Affiliation:
1. School of Mechanical and Electronic Engineering, Wuhan University of Technology, Wuhan, China
2. Wuhan Baohua Display Technology Co., Ltd, Wuhan, China
Abstract
In order to reduce the incidence of traffic accidents caused by the emotional state of drivers, this study proposes an emotion recognition algorithm based on vehicle noise environment. This algorithm can effectively identify the emotional state of drivers and provide support for further improving their emotions. To address challenges in existing research on speech emotion recognition, such as excessive model parameters, poor generalization, and suboptimal performance in noisy environments, this paper proposes a lightweight network model suitable for small datasets.

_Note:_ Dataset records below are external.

{"compound": "the aqueous cleavage of the Si-O bond of Si(CH3)3-OSiH3 (a cluster model of a low-k organosilicate) by NH3", "system": "3 further explicit waters, etchant at 1 mol/L, associative path", "method": "LC-ωPBE-D3(BJ)/SMD//B3LYP-D4", "remark": "this method missed its lab check; in ωB97M-V/SMD it lies below a neighboring minimum, so is no barrier from that side", "Gibbs free energy of the first transition state (Si-N bond formation) relative to the separated reactants at 25 °C [kJ/mol]": 75.4}
{"compound": "gaseous IrI4", "method": "PBE0-D3(BJ)", "energy of the quartet relative to the doublet [kJ/mol]": 28.9}
{"compound": "tantalum impurity at the CSL Σ5 (310)[001] symmetric tilt boundary in fcc rhodium", "system": "substituting for Rh 0.6 Å from the boundary plane, one solute atom per 0.91 nm²", "method": "r²SCAN", "remark": "this method missed its lab check", "segregation energy from substitutional solution in bulk rhodium (negative when the solute is bound) [eV]": 0.33}
{"compound": "CCHCHCHCH ring adsorbed on Al/Ir-terminated IrAl(110)", "method": "r2SCAN+rVV10//rev-vdW-DF2", "remark": "the same calculation in rev-vdW-DF2 missed its lab check", "formation energy with CH4(g) and H2(g) as reference states [eV]": 6.40}
{"compound": "the gas-phase dissociation Ir(acac)3⁻ → Ir(acac)2 + acac⁻", "system": "acac: acetylacetonato", "method": "ωB97M-V//ωB97X-D3(BJ)", "remark": "not checked against measurements; the ion is at best metastable", "energy change on dissociation at 0 K [eV]": 0.54}
{"compound": "C54 titanium disilicide", "system": "As–vacancy pair moving on the Si sublattice, path: the lowest for long-range travel along one line", "method": "r²SCAN", "remark": "a rival form or path lies close; not checked against measurements", "volume of migration, defined as +∂E_m/∂p [Å3]": 4.0, "slope of migration energy vs. tensile biaxial strain in the (001) plane [meV/%]": -68, "strain coefficient of the migration energy under uniaxial tension along [100] [meV/%]": -29}
{"compound": "a-Ta2O5 with a surface OH coverage of 4.7 per nm²", "system": "reaction [C2H3O2]* + Ru(tmm)(CO)3 → [C2H3O2]Ru(tmm)(CO)2* + CO (Ru(tmm)(CO)3 = tricarbonyl(trimethylenemethane)ruthenium) at a full inhibitor layer of acetic acid (bound by AcOH + OH* → C2H3O2* + H2O; 3.9 per nm²), 1.27 nm² cell", "method": "rev-vdW-DF2//r2SCAN+rVV10", "remark": "not checked against measurements; from a constrained structure, not a true saddle; one patch of a glass that a learned potential made; the slab has a lower form", "ΔE_TS (vs. separated reactants) [eV]": 1.20, "reaction barrier from the adsorbed state [eV]": 1.85}
{"compound": "diamond (carbon)", "system": "substitutional Au atom, charge -1, 2 unpaired electrons, no free-carrier scattering", "method": "r2SCAN + T-matrix and Boltzmann transport", "remark": "this method missed its lab check on dopants that give free carriers; leaves out scattering by the defect's spin or reorientation; rough, as its spin state depends on the k-points", "κ_L at room temperature with 1 × 10¹⁷ defects/cm³ [W m-1 K-1]": 2200, "lattice thermal conductivity at room temperature for a defect concentration of 1 × 10¹⁸ cm⁻³ [W m-1 K-1]": 1920, "lattice thermal conductivity κ_l (300 K, 1e19 defects/cm³) [W m-1 K-1]": 1120, "300 K lattice thermal conductivity at a defect density of 1E20 cm-3 [W m-1 K-1]": 285, "lattice thermal conductivity at room temperature for a defect concentration of 1 × 10²¹ cm⁻³ [W m-1 K-1]": 48.3}
{"compound": "MeSO3H adsorbed on amorphous SiO2 with 2.1 OSiMe3 and 2.1 OH per nm²", "system": "coverage 0.69 per nm², intact", "method": "r2SCAN+rVV10", "remark": "distant slab atoms move, so it may depend on the cell's size; one small patch, and a learned potential made the glass; the surface is metastable, as it has a lower form", "net atoms-in-molecules (Bader) charge on the adsorbate [e]": -0.02, "vacuum-level change caused by the adsorbate [eV]": -0.02}
{"compound": "OH⁻-induced splitting of SiH(SiH3)2-GeH3 (SiGe model cluster) at its Si–Ge bond under aqueous conditions", "system": "3 further explicit waters, etchant at 1 mol/L, an alternative to the lowest path found, direct path with no adduct", "method": "LC-ωPBE-D3(BJ)/SMD//B3LYP-D4", "remark": "this method missed its lab check; ωB97M-V's barriers for Ge and SiGe are far above those from measured etch rates", "Gibbs free energy barrier at 25 °C (largest rise from the reactants or any preceding minimum) [kJ/mol]": 70.5}
{"compound": "gas-phase GeF2(NH2) fragmenting into GeF(NH2) and atomic fluorine", "method": "CCSD(T)//ωB97X-D3(BJ)", "remark": "not checked against measurements", "BDE(0 K) [eV]": 3.12}
{"compound": "isolated slab with 2 metal-atom layers built from bulk ferroelectric Pca21 ZrO2 in the (001) orientation", "system": "polar axis c, with 2 H2O taken up on each face per 27 Å² cell, faces named by its polarization as cut", "method": "LDA on r2SCAN+rVV10 geometries", "remark": "not checked against measurements; the film left that phase as it relaxed, and what it became depends on the search; sensitive to the arrangement of H", "vacuum level step across the film (positive-polarization side minus negative-polarization side) [eV]": 0.00}
{"compound": "amorphous indium zinc oxide (1:5 In:Zn) with one O replaced by F", "system": "at an O site originally bonded to Zn at 1.98 Å, Zn at 2.01 Å, In at 2.16 Å, In at 2.23 Å", "method": "HISS", "remark": "a learned potential made the glass; not checked against measurements; one site in one model; in a larger cell the conduction band may take its electrons", "transition level ε(+1/-1) measured down from the CBM [eV]": -0.71}
{"compound": "gas-phase reaction SnCl2(NCMe) → SnCl2 + MeCN", "system": "NCMe: acetonitrile", "method": "a collision-limit estimate on ωB97M(2)//PBE0-D3(BJ)", "remark": "not checked against measurements", "log10(k∞,max/s⁻¹) at 200 °C": 10.5, "log10(k∞,max/s⁻¹) at 300 °C": 11.6, "log10(k∞,max/s⁻¹) at 400 °C": 12.4}
{"compound": "reaction Ti(N(CH3)2)2(Cp)* → Ti(N(CH3)2)(Cp)* + N(CH3)2* on N/Ti-terminated TiN(100)", "method": "harmonic transition-state theory on r2SCAN+rVV10//rev-vdW-DF2", "remark": "the same calculation in rev-vdW-DF2 missed its lab check on barriers", "base-10 logarithm of the forward reaction rate constant in s⁻¹ at 200 °C": 0.8, "base-10 logarithm of the forward reaction rate constant in s⁻¹ at 300 °C": 3.1, "base-10 logarithm of the forward reaction rate constant in s⁻¹ at 400 °C": 4.7, "log10(k_rev/s⁻¹) at 300 °C, per site at unit coverages": 4.8}
{"compound": "gaseous Ta(NtBu)", "system": "name: (tert-butylimido)tantalum", "method": "PBE0-D3(BJ)//ωB97X-D3(BJ)", "remark": "not checked against measurements; a ground state's spin is unsure", "adiabatic ionization energy [eV]": 6.74}
{"compound": "gaseous PEt3", "system": "name: triethylphosphine", "method": "binary-encounter-Bethe (BEB) theory on Hartree-Fock orbitals with an ωB97M-V threshold", "remark": "not checked against measurements", "total EI cross section (70 eV) [Å²]": 20.2, "total EI cross section (100 eV) [Å²]": 19.5, "total EI cross section (200 eV) [Å²]": 15.2, "total EI cross section (500 eV) [Å²]": 8.77, "total EI cross section (1000 eV) [Å²]": 5.28}
{"compound": "Si0.5Ge0.5(100), with OH on each dimer's Si and H on its Ge, on alternate sides of the row", "system": "(dimethylamino)trimethylsilane adsorbed, 1.22 nm² cell, gas at 10 Pa", "method": "transition-state theory on r2SCAN+rVV10", "remark": "not checked against measurements; one random arrangement of the alloy", "common logarithm of the fraction of sites occupied by the intact molecule at equilibrium at 250 °C, disregarding reactions": -6.3}
{"compound": "reaction TaBr5* + H* → TaBr4* + HBr* on Si-terminated TaSi2(10-12)", "method": "rev-vdW-DF2", "remark": "the barrier may be far too high, as the path may not begin at the reactant's lowest pose", "Ta–Br distance in the transition state, breaking bond [Å]": 4.09, "Br–H distance in the transition state, forming bond [Å]": 1.62, "absolute value of the transition-state imaginary frequency, frozen slab [cm-1]": 125, "Bader charge on the adsorbate in the transition state (net) [e]": -0.73, "ZPE correction to E_a,fwd [eV]": -0.09}
{"compound": "4H-silicon carbide", "system": "complex formed by an O substitutional on C and a P substitutional on C, in its lowest form at each charge", "method": "r²SCAN", "remark": "the pair may not be bound; not checked against measurements", "algebraically smallest eigenvalue of P_ij, the elastic dipole tensor, in the +3 charge state with E_F at the valence-band edge (positive if the crystal expands) [eV]": 4.2, "P_2 (principal elastic dipole components ordered P_1 ≤ P_2 ≤ P_3, positive = expansive), q = +3, E_F = E_VBM [eV]": 20.2, "highest elastic dipole principal value for the defect with charge +3, Fermi level at the top of the valence band (expansion positive) [eV]": 25.9}
{"compound": "β-silicon nitride", "system": "complex formed by H in an interstitial position and O in an interstitial position, net spin 0 μB at charge +1 and 1 μB at charge 0", "method": "HSE06 + one-dimensional multiphonon theory", "remark": "one charge is never the lowest (negative U); the carrier changes its orbital on the way; such values missed their lab check badly, and real capture can be far faster", "direct multiphonon-emission cross section for valence-band hole capture at room temperature, q = 0 [cm²]": 1.7e-22, "direct multiphonon-emission cross section for valence-band hole capture at 450 K, q = 0 [cm²]": 9e-21, "hole trapping coefficient at room temperature via direct multiphonon emission, trap charge state 0 prior to capture [cm³/s]": 2e-15, "activation energy of the hole capture cross section near 300 K for charge state 0 [eV]": 0.27}
{"compound": "ordered Sc0.125Al0.875N", "space_group": "Cm, #8", "system": "Ni in an interstitial position, an ordered alloy", "method": "r2SCAN with HSE06 band edges", "remark": "a lower state may be missing; less sure for a partly filled d or f shell; an unsure finite-size correction; the carriers may be the host's own; a charge may not be stable; the host's gap may be too narrow", "transition level ε(+3/+2) measured from the VBM [eV]": 0.38, "transition level ε(+3/+2) measured down from the CBM [eV]": 4.96}
{"compound": "monoclinic (P21/c) HfO2 with Gd on 6.25% of the cation sites and compensating vacancies on 1.56% of the O sites", "system": "clamped to the polar phase's (001) plane at +1% biaxial strain, in its own lowest orientation, one quasi-random Hf30Gd2O63 cell", "method": "PBEsol", "remark": "not checked against measurements", "ε_r^S (static, mean)": 18.6, "zero-frequency out-of-plane permittivity, strain-clamped, with the long axis along the film normal and an in-plane twofold axis": 15.7, "average high-frequency dielectric constant ε_∞": 4.90, "lowest principal clamped static permittivity ε^S": 15.4, "intermediate principal low-frequency dielectric constant at constant strain, ionic plus electronic": 19.9, "maximum principal value of the clamped static dielectric tensor (constant strain)": 20.4}
{"compound": "Li1 Rh1 Sn4", "space_group": "I4/mcm, #140", "system": "r2SCAN structure", "method": "r2SCAN+SOC + Boltzmann transport with a constant relaxation time", "remark": "the same calculation in r2SCAN missed its lab check on Hall coefficients for a constant mean free path; a component's sign depends on the scattering that is assumed; may not be converged; so anisotropic that a polycrystal's value can lie far from the mean", "ordinary Hall coefficient for B ∥ a and ω_cτ ≪ 1 at 295 K (R_H < 0 for electrons) [×10⁻¹⁰ m³/C]": 1.31, "low-field ordinary Hall coefficient R_H at 295 K for B ∥ c [×10⁻¹⁰ m³/C]": -4.22, "orientation-averaged normal Hall coefficient at 295 K (low field, negative for n-type conduction) [×10⁻¹⁰ m³/C]": -0.538}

The model utilizes Power Normalized Cepstral Coefficients (PNCC) as input features, and employs parallel feature extraction layers at different scales. These features are then fed into a feature learning module for in-depth extraction, with the final determination of the driver’s emotional state made by the output layer. Experimental results show that the model achieves an accuracy of 96.08% on the EMO-DB speech dataset. Even in simulated in-vehicle noise environments, the model exhibits high accuracy and robustness. Moreover, compared to other lightweight models, it has fewer training parameters and faster processing speed, making it suitable for deployment on edge devices in mobile applications.